The warm, soft breath

Many of you responded to the last newsletter, Your Soul Beckons You, with gratitude. You liked it. I’m glad, I liked it too.

Connect to your Core

I joined the YMCA here, and have been swimming and attending water aerobics classes daily. I love being in the pool. Here, by the way, is Louisville, although the Y I go to is across the river in New Albany, Indiana.

One of the instructors at the Y likes to tell us to connect to our core, and we participants do our best to imagine what she means by that. For me, I am reminded of the newsletter from November of 2006, Move From Your Center. I was glad to be reminded of this useful practice, and maybe you will be glad, too. So I’m sending it out again.

But first

When I taught Move From Your Center in one of my classes, I had a student who was a dancer. She was not pleased to be asked to do this. She talked about the importance of “extension” in her dance, and she worried that moving from her center would mess with her extension. She finally agreed to practice moving from her center for two weeks, including during dancing.

Well, was she ever surprised. She found that originating her movements from her center actually expanded her extension. Not only that, but she created new dances in those two weeks, each based on movements she’d discovered while moving from her center.

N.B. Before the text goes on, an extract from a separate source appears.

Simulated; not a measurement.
{"formula": "C18H6S3", "space_group": "P2_1", "property": "band gap", "method": {"name": "HSE06, without phonons or spin–orbit coupling, but for the values that name the coupling", "program": "dft", "known_error": ""}, "values": {"band_gap_eV": 3.25, "gap_type": "direct", "valence_top_at": "Γ", "conduction_bottom_at": "Γ", "least_direct_gap_eV": 3.25, "band_gap_with_spin_orbit_eV": 3.25}, "structure": {"cell": {"a": 9.659, "b": 7.177, "c": 9.811, "beta": 119.04}, "sites": [["C", "2a", 0.0104, 0, 0.2918], ["C", "2a", 0.0125, 0.6269, 0.0957], ["C", "2a", 0.0314, 0.5274, 0.2255], ["C", "2a", 0.0671, 0.9567, 0.5951], ["C", "2a", 0.0871, 0.456, 0.5286], ["C", "2a", 0.0951, 0.9944, 0.7475], ["C", "2a", 0.1194, 0.4872, 0.6811], ["C", "2a", 0.1416, 0.1839, 0.0125], ["C", "2a", 0.1663, -0.0002, 0.4167], ["C", "2a", 0.1879, 0.5239, 0.3506], ["C", "2a", 0.1961, 0.9879, 0.5717], ["C", "2a", 0.2151, 0.491, 0.5015], ["C", "2a", 0.2465, 0.0604, 0.8483], ["C", "2a", 0.2691, 0.1524, 0.9839], ["C", "2a", 0.2975, 0.6181, 0.3226], ["C", "2a", 0.3524, 0.5523, 0.6317], ["C", "2a", 0.4426, 0.6663, 0.4526], ["C", "2a", 0.4693, 0.6343, 0.605], ["H", "2a", 0.0067, 0.5209, 0.8246], ["H", "2a", 0.1627, 0.2666, 0.1133], ["H", "2a", 0.2616, 0.0199, 0.3901], ["H", "2a", 0.382, 0.2163, 0.0617], ["H", "2a", 0.4214, 0.1867, 0.2997], ["H", "2a", 0.4684, 0.2429, 0.5613], ["S", "2a", 0.2024, 0.6976, 0.1262], ["S", "2a", 0.322, 0.5478, 0.7964], ["S", "2a", 0.3624, 0.0509, 0.7528]], "relaxed_in": "r²SCAN+rVV10", "starting_structure": "a measured one from the Crystallography Open Database"}, "ground_state": {"method": "r²SCAN+rVV10", "program": "dft", "energy_above_hull_meV_per_atom": 205, "band_gap_eV": 2.66, "magnetic_order": "none"}, "notes_on_the_results": {"notes": ["Spin–orbit coupling doesn't change the gap in r²SCAN on this structure, and so is taken not to change HSE06's."]}, "run_times": {"this_property": ["HSE06 single point with band energies (54 atoms, 20 k-points, bands at 6 k-points): 39 s on 32 vCPUs (AMD EPYC).", "r²SCAN single point, 2 runs (54 atoms): 8 s (16 k-points) and 20 s (72 k-points) on 16 vCPUs (AMD EPYC).", "r²SCAN single point with band energies, 2 runs (54 atoms, 16 k-points): 15 s (bands at 5 k-points) and 27 s (bands at 68 k-points) on 16 vCPUs.", "r²SCAN+SOC single point with band energies (54 atoms, 16 k-points, with a search for the band edges over many further k-points): 2.3 min on 16 vCPUs (AMD EPYC).", "Together these used 77 vCPU-minutes.", "Of these, the runs added for a study of the band edges with spin–orbit coupling (methods run: r²SCAN, r²SCAN+SOC) used 56 vCPU-minutes.", "A calculation may also rest on runs that weren't added for it."]}}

It is so interesting what can happen when we are connected to ourselves, when we are in touch with our essential nature. Try it, originate your movements from your center, and see what you discover. I think you’ll find treasure — in fact, I’d bet on it. Write back and let me know how it goes.

Now here’s the newsletter from November 2006, a bit edited.

Originate Your Movements From Your Center

All last week I drove dump truck at an ethanol plant in Nebraska. I also used a skid steer and a backhoe to load the dump truck. The company that employs Deb put me on the payroll so that I could help out here and there. We worked 11-hour days for 6 days that week. It was fun, and it was also hard and exhausting.

There were generally no people walking around at the plant, except one day, when I happened to have some down time and was waiting in the dump truck. Suddenly there was a beehive of pedestrian activity right in front of me.

Having nothing better to do, I watched the people. A woman walked by, and I noticed that her legs were operating independently from her torso. I wondered if she had a bad back. Then I noticed a man walking with the same lack of internal connection. Then I saw a man whose head had no energetic connection to his torso. Then a man who’s arms were moving on their own, with no connection to his torso.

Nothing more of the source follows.